Ongaro and Ousterhout (2014). In Search of an Understandable Consensus Algorithm [Raft]

Fri Feb 05 2021

tags: draft programming computer science self study notes public 6.824 MIT distributed systems

Introduction

This is the famous Raft (extended) paper, and here are my notes on it.

I read this paper as part of my self-study of 6.824 with NUS SoC folks. It may or may not be part of my goal to finish a Stanford CS degree in a year.

Overview of the paper

Raft is an algorithm for managing a replicated log. In the context of Raft a replicated log is a list of proposed changes to a state machine. Raft guarantees consistency (it's CP) and is fault-tolerant: the system remains available and consistent (linearisable?) ^[1] as long as a majority of nodes stay up.

It was designed with ease of understanding in mind: the authors claim that Paxos is difficult to understand and propose Raft as a more understandable alternative.

Safety properties of Raft:

Election safety: at most one leader can be elected in a given term. Leader append-only: a leader never overwrites or deletes entries in its log; it only appends new entries. Log matching: if two logs contain an entry with the same index and term, then the logs are identical in all entries up through the given index. (That is, if two logs agree on an entry in position i, they will also agree on all entries from 1 through i-1). Leader completeness: if a log entry is committed in a given term, that entry will be present in the logs of the leaders for all higher-numbered terms. State machine safety:if a server has applied a log entry at a given index to its state machine, no other server will ever apply a different log entry for the same index.
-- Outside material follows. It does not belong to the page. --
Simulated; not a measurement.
{"formula": "Ca6Sb2AsP", "space_group": "P2_1/c", "property": "point defect", "of": {"defect": "Li on Ca's site", "site": ["Ca", "4e", 0.3712, 0.0525, 0.2526]}, "method": {"name": "r²SCAN+rVV10 supercell at one k-point, searched from several starting structures in PBEsol, corrected for its size, and set against HSE06's band edges", "program": "VASP 6.6.1, with our DFT code for the band edges and the permittivity, and pydefect 0.10.1 for the correction", "known_error": "Twenty-four acceptors' levels were 0.26 eV from measured ones on average, and mostly too deep, and localised holes were up to 0.8 eV too deep; formation energies were 0.5 eV off for Schottky and Frenkel pairs, nearly all in halides, and a like calculation of neutral oxygen vacancies was 0.8 eV off."}, "notes": ["Only the nearest neighbours are listed, so longer bonds may be left out.", "The remaining notes are on the crystal's structure and ground state.", "The gap in r²SCAN+rVV10 is typically 20 to 30% too narrow, by our tests."], "caution": "Some of these results are doubtful; see the notes after them.", "values": {"host_band_gap_eV": 1.69, "stable_charges": [0, -1], "further_charges_may_be_stable": true, "transition_levels": [{"charges": "0/-1", "above_valence_band_eV": 0.3, "below_conduction_band_eV": 1.39}], "formation_energy_with_fermi_level_at_valence_band_top_eV": {"0": 1.61, "-1": 1.91}, "formation_energy_with_fermi_level_in_mid_gap_eV": 1.06, "growth_for_these_energies": {"favours_the_defect": "most", "chemical_potentials_from_elements_at_0_K_eV": {"Li": -0.85, "Ca": -1.14}, "in_equilibrium_with": ["the phases into which the crystal would decompose, in its place", "solid Ca₃As₂ from our own calculations", "solid Ca₁₆Sb₁₁ from Alexandria", "solid Ca₅Sb₂As (structure by analogy)", "solid LiCaSb from the Materials Project"]}, "unpaired_electrons": {"0": 1, "-1": 0}}, "structure": {"cell": {"a": 7.446, "b": 7.862, "c": 12.933, "beta": 125.13}, "sites": [["Ca", "4e", 0.1357, 0.1926, 0.4413], ["Ca", "4e", 0.251, 0.6976, 0.4402], ["Ca", "4e", 0.3712, 0.0525, 0.2526], ["Sb", "4e", 0.2296, 0.0696, 0.7498], ["As", "2a", 0, 0, 0], ["P", "2d", 0.5, 0, 0.5]], "relaxed_in": "r²SCAN+rVV10", "starting_structure": "a calculated one from the Alexandria database"}, "ground_state": {"method": "r²SCAN+rVV10", "program": "our DFT code", "energy_above_hull_meV_per_atom": 13, "magnetic_order": "none"}, "notes_on_the_results": {"notes": ["Charges from +1 to −1 were calculated, in a supercell of 60 atoms whose images lie 10.8 Å apart. There, at one mean-value k-point, away from Γ, VASP relaxed eleven defect structures with PBEsol, and then, with r²SCAN+rVV10, the best at each charge that the defect held. A relaxation stops, often at its first step in the second functional, once it is predicted to gain under 4 meV more in the first or 8 meV in the second, and that gain is counted. One that runs out of steps may have up to 50 meV left. The size correction (after Kumagai and Oba) uses a static permittivity of 16 to 28 by axis. Of three sites it is on the one that is lowest at a charge of −1, by 0.10 and 0.10 eV in PBEsol. Its other charges were started only there, and on another site its levels may differ.", "Aligned by the mean electrostatic potential, HSE06's valence-band top lies 0.17 eV below r²SCAN+rVV10's, and its conduction-band bottom 0.10 eV above r²SCAN+rVV10's, whose gap is 1.43 eV with the supercell's settings. These values leave out spin–orbit coupling, which narrows the ground state's gap by 0.07 eV. Unless it is said below, a deep level stays put while those edges move, so its depth changes by that edge's shift.", "At the level (0/−1) the hole is localised on and around one As (one with 5 Ca and 1 Li neighbours). Its energy is taken from the orbital that it empties, in the distorted cell with that orbital filled, since r²SCAN would spread it out, and moves with the valence-band top from r²SCAN to HSE06. In our tests holes that spread this far over their neighbours came out 0.2 to 0.3 eV too deep in a cell of the usual size. So this acceptor may really be shallow. It isn't known whether the defect can turn positive, since no starting structure put a second hole into the first one's distortion.", "At a charge of −1, it has 1 P at 2.65 Å, 1 As at 2.72 Å and 2 Sb at 3.12 to 3.15 Å, where Ca had 1 P at 2.79 Å, 1 As at 2.84 Å and 2 Sb at 3.14 Å. At a charge of 0 the defect has the localised hole. 34% of its orbital is on one As, with 30% in all on two Sb, up to 4.4 Å away. The As's bond to Li, of 2.72 Å, hardly changes, and its 5 bonds to Ca, of 2.83 to 2.87 Å, lengthen by between 0.02 and 0.08 Å.", "These energies put the crystal 13 meV per atom above its competing phases of other formulas, which is within the functional's error, so it is taken as level with them, which narrows the chemical potentials' range or fixes them.", "The following capture's numbers are only for information, and aren't settled, since the carrier is loosely trapped, and in GaN such a one's emission came out 0.8 eV too low. At a charge of 0 the defect can capture an electron from the conduction-band bottom, which frees 1.39 eV. The atoms then move, by 4.0 amu^½ Å in mass-weighted distance, and give 0.32 eV to phonons, so the emission peaks at 1.08 eV. Of that relaxation, 0.10 eV is the correction for the cell's size, mostly for the ions' polarisation beyond it. The motion and its forces are only those within the cell. By the forces that set off that motion, the phonons' mean energy is 21 meV, and so the Huang–Rhys factor is 15. That makes the band 0.19 eV wide at half its height in the cold, and 0.31 eV at 300 K. The two states' parabolas cross 0.91 eV up, which is the classical barrier to capture without light. Any error in HSE06's gap passes into these energies.", "At a charge of +1 at least one starting structure didn't settle, or rearranged the whole cell, and is left out."]}, "run_times": {"this_property": ["Our DFT code, r²SCAN single point (20 atoms, 18 k-points): 20 s on 4 vCPUs (AMD EPYC).", "Our DFT code, r²SCAN single point (20 atoms, 72 k-points): 15 s on 16 vCPUs (AMD EPYC).", "Our DFT code, r²SCAN single point with band energies (20 atoms, 18 k-points, bands at 53 k-points): 15 s on 16 vCPUs (AMD EPYC).", "Our DFT code, r²SCAN single point with band energies (20 atoms, 18 k-points, bands at 5 k-points): 20 s on 4 vCPUs (AMD EPYC).", "Our DFT code, HSE06 single point (20 atoms, 24 k-points): 3.8 min on 32 vCPUs (AMD EPYC).", "Our DFT code, r²SCAN single point with band energies (20 atoms, 36 k-points, bands at 4 k-points): 11 s on 16 vCPUs (AMD EPYC).", "Our DFT code, r²SCAN DFPT Γ-point phonons, permittivity and Born charges with their ground state (20 atoms, 36 k-points, further k-points of its own for the field's response): 3.1 min on 16 vCPUs (Intel Xeon).", "pydefect, finite-size charge corrections, 19 runs: 2 to 5 s each on 4 vCPUs (AMD EPYC), summing to 58 s.", "Its runs, timed or not, include those on the perfect crystal, and any on an element, but not those behind its hull of competing phases."]}}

Interesting things about the paper

Questions I had about the paper

Leader election and the election timeout

A server remains in follower state as long as it receives valid RPCs from a leader or candidate. Leaders send periodic heartbeats (AppendixEntries RPCs with no log entries) to all followers in order to maintain their authority. If a follower receives no communication over a period of time called the election timeout, then it assumes there is no viable leader and begins an election to choose a new leader.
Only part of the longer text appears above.